* _Problem details_
Below is a listing. Quote from it, exactly, the lines from the one containing "r2SCAN+rVV10 run on Y6RhBi2" down to the one containing "r2SCAN run on Mg2Cu7Al12", both ends included, and nothing else.
════════════════════
Simulation summary

r2SCAN+U run on KTlUI6 (P-31c) finished: average Bader volume of K = 24.5 Å3, average Bader volume of Tl = 34.5 Å3, average Bader volume of U = 22.0 Å3, average Bader volume of I = 56.6 Å3
r2SCAN+U run on Ce3PuO7 (Cmcm) finished: net spin moment = 0.55 μB per atom
r2SCAN+rVV10 run on BaSb2S4 (Cmcm) finished: V/N = 25.7 A^3/atom; vs measured: BaSb2S4 (P21/c): volume = 26.58 Å³/atom (diffraction)
HSE06 run on Tl4Cu3F10 (I4/mmm) finished: max abs(m) in Cu atomic spheres = 0.86 μ_B
r2SCAN run on Sr2AgSn (P4/mmm) finished: ε′(633 nm) = -2.2, imaginary part of the dielectric function at 633 nm = 13
r2SCAN run on ScRh2Zn (Fm-3m) finished: closest Rh–Zn contact distance = 2.68 Å, closest Sc–Rh contact distance = 2.68 Å
r2SCAN+rVV10 run on Y6RhBi2 (P-62m) finished: magnitude of the Rh spin magnetic moment with spin-orbit coupling = 0.16 μ_B, net spin moment μS from a spin-orbit calculation = 3.39 μB per formula unit
r2SCAN run on Mg2Cu7Al12 (P-6) finished: intensity reflection coefficient at 450 nm = 74 %, intensity reflection coefficient at 550 nm = 71 %, intensity reflection coefficient at 633 nm = 73 %, intensity reflection coefficient at 650 nm = 73 %
r2SCAN run on Sr2Au4Zn3Sn (P-4m2) finished: number of 5p electrons per tin atom in filled states = 3.5, tin 5p band centre (filled states only, Fermi level at zero) = -2.96 eV
r2SCAN+rVV10 run on Sr2RhIr (Cm) finished: V/N = 32.6 A^3/atom
r2SCAN run on Au4Be3 (I4/mmm) finished: Au 5d PDOS at EF (states/eV/Au atom) = 0.081
r2SCAN run on Sc2C (Fd-3m) finished: Drude plasma frequency = 1.24 eV, Fermi velocity vF (rms) = 1.42 ×10⁵ m/s, interconnect figure of merit ρλ = 48.6 ×10⁻¹⁶ Ω m²
HSE06 run on Na4PbCl6 (Cmcm) finished: theoretical band-gap energy = 5.23 eV
r2SCAN+U run on Sr2CoPdO6 (P-1) finished: elastic stiffness constant C44 = 41.0 GPa, elastic stiffness constant C55 = 34.4 GPa, elastic stiffness constant C66 = 44.6 GPa, elastic stiffness constant C14 = -1.8 GPa, elastic stiffness constant C15 = 8.5 GPa, elastic stiffness constant C16 = -0.3 GPa
r2SCAN run on BaAuAlSn2 (I4mm) finished: magnitude of e²qQ/h at the Al site = 7.66 MHz, highest Al NQR frequency = 2.30 MHz, tin electric field gradient (Vzz) = -16.4 ×10²¹ V/m², Sn quadrupolar asymmetry parameter ηQ = 0.19
r2SCAN+rVV10 run on Cs2ThI2Br4 (I4/mmm) finished: me* (DOS) = 16 m₀, effective conduction band density of states (300 K) = 1.7e+21 cm^-3, energy separation between the two lowest conduction bands = 0.06 eV, hole mass = 1.5 m₀, DOS effective mass m*_DOS (holes) = 3.2 m₀, Nv at 300 K = 1.4e+20 cm^-3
════════════════════
* _Result for this exercise_
r2SCAN+rVV10 run on Y6RhBi2 (P-62m) finished: magnitude of the Rh spin magnetic moment with spin-orbit coupling = 0.16 μ_B, net spin moment μS from a spin-orbit calculation = 3.39 μB per formula unit
r2SCAN run on Mg2Cu7Al12 (P-6) finished: intensity reflection coefficient at 450 nm = 74 %, intensity reflection coefficient at 550 nm = 71 %, intensity reflection coefficient at 633 nm = 73 %, intensity reflection coefficient at 650 nm = 73 %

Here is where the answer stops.